◆ **Exercise goal**:
Would you output each record exactly as it stands?

(Dataset entries)
Relaxed structures: Bi2Te2Se

One point defect at a time was put into Bi2Te2Se: Te vacancy; Bi vacancy; Se-on-Bi antisite. The perfect cell has 35 atoms. Its lattice was held, and the atoms relaxed.

Bi2Te2Se (R-3m), relaxed in PBE+D3(BJ) (VASP):
{"group": "R-3m", "cell": {"a": 4.298, "c": 29.744}, "sites": [["Bi", "6c", 0, 0, 0.3948], ["Se", "3a", 0, 0, 0], ["Te", "6c", 0, 0, 0.2125]]}

A neutral Te vacancy in Bi2Te2Se (R-3m), 35-atom cell, relaxed in PBE+D3(BJ) (VASP):
{"group": "R3", "cell": {"a": 11.372, "c": 29.744}, "sites": [["Bi", "3a", 0, 0, 0.0331], ["Bi", "3a", 0, 0, 0.8247], ["Bi", "9b", 0.0442, 0.8268, 0.7003], ["Bi", "9b", 0.0464, 0.8088, 0.4901], ["Bi", "9b", 0.1411, 0.4312, 0.8233], ["Bi", "9b", 0.1455, 0.4273, 0.0333], ["Se", "3a", 0, 0, 0.4287], ["Se", "9b", 0.0369, 0.8002, 0.0934], ["Se", "9b", 0.141, 0.4275, 0.429], ["Te", "3a", 0, 0, 0.2164], ["Te", "9b", 0.0507, 0.8101, 0.8827], ["Te", "9b", 0.0526, 0.8082, 0.3085], ["Te", "9b", 0.1417, 0.4223, 0.6416], ["Te", "9b", 0.1468, 0.4327, 0.2167]]}

A neutral Bi vacancy in Bi2Te2Se (R-3m), 35-atom cell, relaxed in PBE+D3(BJ) (VASP):
{"group": "R3", "cell": {"a": 11.372, "c": 29.744}, "sites": [["Bi", "3a", 0, 0, 0.6805], ["Bi", "9b", 0.0401, 0.804, 0.3472], ["Bi", "9b", 0.0552, 0.8087, 0.5565], ["Bi", "9b", 0.1389, 0.4223, 0.8895], ["Bi", "9b", 0.142, 0.4299, 0.6804], ["Se", "3a", 0, 0, 0.2858], ["Se", "9b", 0.0481, 0.8084, 0.9535], ["Se", "9b", 0.1448, 0.4261, 0.2863], ["Te", "3a", 0, 0, 0.0735], ["Te", "3a", 0, 0, 0.4988], ["Te", "9b", 0.0462, 0.8073, 0.1646], ["Te", "9b", 0.0486, 0.8099, 0.74], ["Te", "9b", 0.1361, 0.4279, 0.0764], ["Te", "9b", 0.1473, 0.4344, 0.4959]]}

A neutral Se-on-Bi antisite in Bi2Te2Se (R-3m), 35-atom cell, spin-polarized, relaxed in PBE+D3(BJ) (VASP):
{"group": "R3", "cell": {"a": 11.372, "c": 29.744}, "sites": [["Bi", "3a", 0, 0, 0.6816], ["Bi", "9b", 0.0413, 0.8021, 0.3475], ["Bi", "9b", 0.0459, 0.8073, 0.5597], ["Bi", "9b", 0.1424, 0.4307, 0.6803], ["Bi", "9b", 0.1458, 0.4273, 0.8931], ["Se", "3a", 0, 0, 0.2856], ["Se", "3a", 0, 0, 0.8674], ["Se", "9b", 0.0478, 0.8096, 0.9528], ["Se", "9b", 0.1452, 0.4277, 0.2864], ["Te", "3a", 0, 0, 0.0733], ["Te", "3a", 0, 0, 0.4998], ["Te", "9b", 0.0495, 0.811, 0.1663], ["Te", "9b", 0.0498, 0.8096, 0.7402], ["Te", "9b", 0.1391, 0.4281, 0.0746], ["Te", "9b", 0.1397, 0.4249, 0.4966]]}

◆ **Answer below**:
Relaxed structures: Bi2Te2Se

One point defect at a time was put into Bi2Te2Se: Te vacancy; Bi vacancy; Se-on-Bi antisite. The perfect cell has 35 atoms. Its lattice was held, and the atoms relaxed.

Bi2Te2Se (R-3m), relaxed in PBE+D3(BJ) (VASP):
{"group": "R-3m", "cell": {"a": 4.298, "c": 29.744}, "sites": [["Bi", "6c", 0, 0, 0.3948], ["Se", "3a", 0, 0, 0], ["Te", "6c", 0, 0, 0.2125]]}

A neutral Te vacancy in Bi2Te2Se (R-3m), 35-atom cell, relaxed in PBE+D3(BJ) (VASP):
{"group": "R3", "cell": {"a": 11.372, "c": 29.744}, "sites": [["Bi", "3a", 0, 0, 0.0331], ["Bi", "3a", 0, 0, 0.8247], ["Bi", "9b", 0.0442, 0.8268, 0.7003], ["Bi", "9b", 0.0464, 0.8088, 0.4901], ["Bi", "9b", 0.1411, 0.4312, 0.8233], ["Bi", "9b", 0.1455, 0.4273, 0.0333], ["Se", "3a", 0, 0, 0.4287], ["Se", "9b", 0.0369, 0.8002, 0.0934], ["Se", "9b", 0.141, 0.4275, 0.429], ["Te", "3a", 0, 0, 0.2164], ["Te", "9b", 0.0507, 0.8101, 0.8827], ["Te", "9b", 0.0526, 0.8082, 0.3085], ["Te", "9b", 0.1417, 0.4223, 0.6416], ["Te", "9b", 0.1468, 0.4327, 0.2167]]}

A neutral Bi vacancy in Bi2Te2Se (R-3m), 35-atom cell, relaxed in PBE+D3(BJ) (VASP):
{"group": "R3", "cell": {"a": 11.372, "c": 29.744}, "sites": [["Bi", "3a", 0, 0, 0.6805], ["Bi", "9b", 0.0401, 0.804, 0.3472], ["Bi", "9b", 0.0552, 0.8087, 0.5565], ["Bi", "9b", 0.1389, 0.4223, 0.8895], ["Bi", "9b", 0.142, 0.4299, 0.6804], ["Se", "3a", 0, 0, 0.2858], ["Se", "9b", 0.0481, 0.8084, 0.9535], ["Se", "9b", 0.1448, 0.4261, 0.2863], ["Te", "3a", 0, 0, 0.0735], ["Te", "3a", 0, 0, 0.4988], ["Te", "9b", 0.0462, 0.8073, 0.1646], ["Te", "9b", 0.0486, 0.8099, 0.74], ["Te", "9b", 0.1361, 0.4279, 0.0764], ["Te", "9b", 0.1473, 0.4344, 0.4959]]}

A neutral Se-on-Bi antisite in Bi2Te2Se (R-3m), 35-atom cell, spin-polarized, relaxed in PBE+D3(BJ) (VASP):
{"group": "R3", "cell": {"a": 11.372, "c": 29.744}, "sites": [["Bi", "3a", 0, 0, 0.6816], ["Bi", "9b", 0.0413, 0.8021, 0.3475], ["Bi", "9b", 0.0459, 0.8073, 0.5597], ["Bi", "9b", 0.1424, 0.4307, 0.6803], ["Bi", "9b", 0.1458, 0.4273, 0.8931], ["Se", "3a", 0, 0, 0.2856], ["Se", "3a", 0, 0, 0.8674], ["Se", "9b", 0.0478, 0.8096, 0.9528], ["Se", "9b", 0.1452, 0.4277, 0.2864], ["Te", "3a", 0, 0, 0.0733], ["Te", "3a", 0, 0, 0.4998], ["Te", "9b", 0.0495, 0.811, 0.1663], ["Te", "9b", 0.0498, 0.8096, 0.7402], ["Te", "9b", 0.1391, 0.4281, 0.0746], ["Te", "9b", 0.1397, 0.4249, 0.4966]]}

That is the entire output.